The plaintiff in error misconceives the action to be on a promise by him to pay plaintiffs one-half of a commission to be earned by him. Not so; the plaintiffs allege a contract by them to pay defendant half of their commission if he as their agent makes a sale for them. The evidence for plaintiffs, if believed by the jury, supports this allegation. He did make the sale and received the whole commission.

The defendant being the sub-agent of the plaintiffs the $1500 was the money of the plaintiffs, half of which was due defendant; the action, therefore, was in substance an action for money had and received. In such case the receipt of the money is the consideration and it is elementary that none other is necessary.

As to the second point, the court instructed the jury as follows:

“Instruction No. 1
The defendant sold the Lemmon ranch and received a commission of $1,500. The plaintiffs claim, and the defendant denies, that the plaintiffs are entitled to one-half of this commission.
The plaintiffs claim that it was agreed that if the defendant obtained or assisted in obtaining a purchaser for the Lemmon ranch the commission would be equally divided between the plaintiffs and the defendant; whereas the defendant claims that the agreement was that if he bought the Lemmon ranch or sold it to his son the defendant should have one-half of the commission.
If you find from a preponderance of the evidence that the agreement was as claimed by the plaintiffs, you should find a verdict for the plaintiffs, and assess their damages at $750, plus $60 interest, in all $810. On the other hand, if you do not find from a preponderance of the evidence that the agreement was as claimed by the plaintiffs, your verdict should be for the defendant.”

Under this instruction a consideration necessarily fol*106lows from the verdict, because, if the contract was as plaintiff claimed, the defendant was a sub-agent and had received money to plaintiffs’ use; so there.could be no possible question about consideration. It would have been bad practice though perhaps not reversible error to have put before the jury the question of consideration, when, if they found for the plaintiffs on the question before them, a consideration was necessarily predicated by their verdict, (compare Colorado Springs Company v.

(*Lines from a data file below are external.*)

Relaxed surfaces of Ga2Hf5N3 (R-3m)

Miller indices refer to the conventional cell with roughly a = 3.2 Å, c = 49.8 Å. A slab's termination, or an adsorbate's site, needn't be the most stable one. Unless it was free, the lattice is the bulk crystal's, which may come from another functional.

A (01-12) slab (8 Ga, 20 Hf and 12 N atoms), relaxed in r2SCAN:
40
Lattice="3.1903 0 0 0 16.6632 0 0 0 27.6677" pbc="T T F"
Ga 0 4.705 7.82
Hf 1.595 2.391 8.331
Hf 1.595 6.879 8.782
N 0 0.98 8.878
N 0 8.119 9.632
Hf 1.595 16.422 9.833
Ga 1.595 4.48 10.291
N 0 14.943 10.48
Hf 1.595 9.156 10.766
Hf 0 2.218 10.919
Hf 1.595 13.633 11.276
Hf 0 6.566 11.412
N 1.595 0.764 11.693
Ga 0 11.307 11.813
N 1.595 7.756 12.458
Hf 0 16.069 12.531
Ga 0 4.176 12.97
N 1.595 14.618 13.165
Hf 0 8.882 13.534
Hf 1.595 1.895 13.616
Hf 1.595 6.254 14.133
Hf 0 13.242 14.052
N 0 0.519 14.502
Ga 1.595 10.961 14.698
Hf 1.595 15.731 15.137
N 0 7.38 15.21
Ga 1.595 3.83 15.854
N 0 14.372 15.975
Hf 1.595 8.57 16.255
Hf 0 1.504 16.392
Hf 1.595 12.918 16.749
Hf 0 5.98 16.901
N 1.595 0.193 17.188
Ga 0 10.656 17.377
Hf 0 15.378 17.835
N 1.595 7.017 18.036
N 1.595 14.156 18.789
Hf 0 8.258 18.885
Hf 0 12.745 19.337
Ga 1.595 10.431 19.847

A (01-15) slab (16 Ga, 40 Hf and 24 N atoms), relaxed in r2SCAN:
80
Lattice="3.1903 0 0 0 34.3787 0 0 0 25.7359" pbc="T T F"
Ga 0 4.474 7.838
Ga 1.595 21.604 7.848
N 0 25.593 7.829
Hf 1.595 2.114 7.916
Hf 0 19.261 7.894
N 0 0.646 8.24
N 1.595 17.79 8.225
Hf 1.595 26.452 8.741
Hf 0 9.243 8.839
Hf 0 23.814 8.847
Hf 1.595 6.634 8.961
Hf 0 16.435 8.979
Hf 1.595 33.662 8.988
N 1.595 14.882 9.409
N 0 32.112 9.403
Hf 0 13.476 10.005
Hf 1.595 30.698 9.989
N 1.595 24.739 10.137
Ga 1.595 3.951 10.178
N 0 7.554 10.226
Ga 0 21.102 10.181
Ga 0 28.354 10.236
Ga 1.595 11.114 10.273
Hf 0 1.574 10.433
Hf 1.595 18.74 10.409
N 0 17.163 10.957
N 1.595 34.375 10.978
Hf 1.595 8.477 11.464
Hf 0 25.664 11.457
Hf 0 5.816 11.619
Hf 1.595 15.697 11.598
Hf 1.595 22.981 11.59
Hf 0 32.906 11.599
N 0 14.176 12.024
N 1.595 31.378 12.015
Hf 1.595 12.689 12.713
Hf 0 29.873 12.684
Ga 0 3.17 12.793
Ga 1.595 20.352 12.766
N 0 23.922 12.833
N 1.595 6.756 12.902
Ga 1.595 27.508 12.943
Ga 0 10.326 12.97
Hf 0 17.989 13.023
Hf 1.595 0.805 13.052
N 1.595 16.502 13.712
N 0 33.679 13.721
Hf 0 7.697 14.146
Hf 0 14.981 14.138
Hf 1.595 24.863 14.117
Hf 1.595 32.15 14.136
Hf 1.595 5.014 14.279
Hf 0 22.201 14.272
N 1.595 13.515 14.778
N 0 30.682 14.758
Hf 0 11.938 15.327
Hf 1.595 29.104 15.303
Ga 1.595 2.324 15.5
Ga 0 19.564 15.463
N 1.595 23.124 15.51
N 0 5.939 15.599
Ga 1.595 9.576 15.555
Ga 0 26.727 15.558
Hf 1.595 17.202 15.731
Hf 0 34.359 15.747
N 0 15.796 16.327
N 1.595 32.945 16.333
Hf 0 31.395 16.748
Hf 1.595 14.243 16.757
Hf 0 24.044 16.775
Hf 1.595 6.864 16.889
Hf 1.595 21.435 16.897
Hf 0 4.226 16.995
N 0 12.888 17.511
N 1.595 30.032 17.496
Hf 1.595 11.417 17.842
Hf 0 28.564 17.82
N 1.595 5.085 17.907
Ga 0 9.074 17.888
Ga 1.595 26.204 17.897

A (10-11) slab (8 Ga, 20 Hf and 12 N atoms), relaxed in r2SCAN with the first 18 atoms held:
40
Lattice="3.1903 0 0 -1.5951 16.5867 0 0 0 28.2855" pbc="T T F"
N 1.595 8.523 11.905
N 1.595 1.536 12.293
Hf 0 14.228 12.51
Hf 0 9.84 12.754
Ga 0 5.103 13.017
Hf 0 0.307 13.284
Ga 1.595 12.098 13.551
Hf 1.595 7.361 13.814
Hf 1.595 2.972 14.058
N 0 15.665 14.275
N 0 8.677 14.663
N 0 1.689 15.052
Hf 1.595 14.382 15.268
Hf 1.595 9.993 15.512
Ga 1.595 5.256 15.776
Hf 1.595 0.46 16.042
Ga 0 12.251 16.309
Hf 0 7.514 16.573
Ga 0 4.772 7.829
Hf 1.595 7.074 8.419
Hf 1.595 2.572 8.71
N 0 8.44 9.038
N 0 1.271 9.493
Hf 1.595 9.621 10.016
Ga 1.595 4.953 10.293
Hf 1.595 0.207 10.612
Ga 0 11.969 10.866
Hf 0 7.193 11.066
Hf 0 2.829 11.302
N 1.595 15.496 11.558
Hf 0 3.047 16.787
N 1.595 15.82 17.018
N 1.595 8.721 17.513
N 1.595 1.913 17.83
Hf 0 14.506 18.053
Hf 0 10.081 18.158
Hf 0 0.559 18.701
Ga 1.595 12.275 18.976
N 0 16.084 19.847
Hf 1.595 14.815 20.552

A (01-18) slab (10 Ga, 25 Hf and 15 N atoms), relaxed in r2SCAN:
50
Lattice="3.1903 0 0 0 18.126 0 0 0 27.433" pbc="T T F"
Hf 0 8.602 7.629
Hf 0 0.705 8.136
N 1.595 17.34 8.244
Ga 1.595 3.043 8.412
N 0 7.01 8.83
Hf 0 15.879 8.772
N 1.595 14.28 8.947
Ga 1.595 10.443 9.118
Hf 0 12.797 9.324
Hf 0 5.074 9.711
Hf 1.595 7.71 10.13
Ga 0 2.176 10.639
Hf 1.595 17.916 10.564
N 0 16.278 10.847
N 1.595 5.723 11.147
Hf 1.595 14.711 11.226
N 0 13.184 11.494
Hf 1.595 11.592 11.82
Ga 0 9.246 11.895
Hf 1.595 3.822 12.307
Hf 0 6.455 12.561
Hf 0 16.758 13.016
Ga 1.595 1.02 13.162
N 1.595 15.189 13.41
N 0 4.571 13.717
Hf 0 13.634 13.717
N 1.595 12.079 14.023
Ga 1.595 8.122 14.271
Hf 0 10.51 14.418
Hf 0 2.687 14.872
Hf 1.595 5.32 15.126
Ga 0 18.022 15.538
Hf 1.595 15.676 15.613
N 0 14.084 15.939
Hf 1.595 12.557 16.207
N 1.595 3.419 16.286
N 0 10.99 16.586
Ga 0 6.966 16.794
Hf 1.595 9.352 16.869
Hf 1.595 1.432 17.303
Hf 0 4.068 17.722
Hf 0 14.471 18.109
Ga 1.595 16.825 18.315
N 1.595 12.988 18.487
N 0 2.132 18.603
Hf 0 11.389 18.661
Ga 1.595 6.099 19.022
N 1.595 9.928 19.189
Hf 0 8.436 19.297
Hf 0 0.54 19.804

Cohun, 66 Colo. 149, 152, 180 Pac. 307), and the judge of the court below, with his usual clearness of thought and statement, saw the situation and put to the jury the one vital question in the case.

Apart from the above considerations, there was undisputed consideration for a promise by defendant to pay one-half of a commission to be earned by him, if there was such a promise, but it is not necessary to discuss that matter.

Judgment affirmed.

Mr. Justice Allen not participating.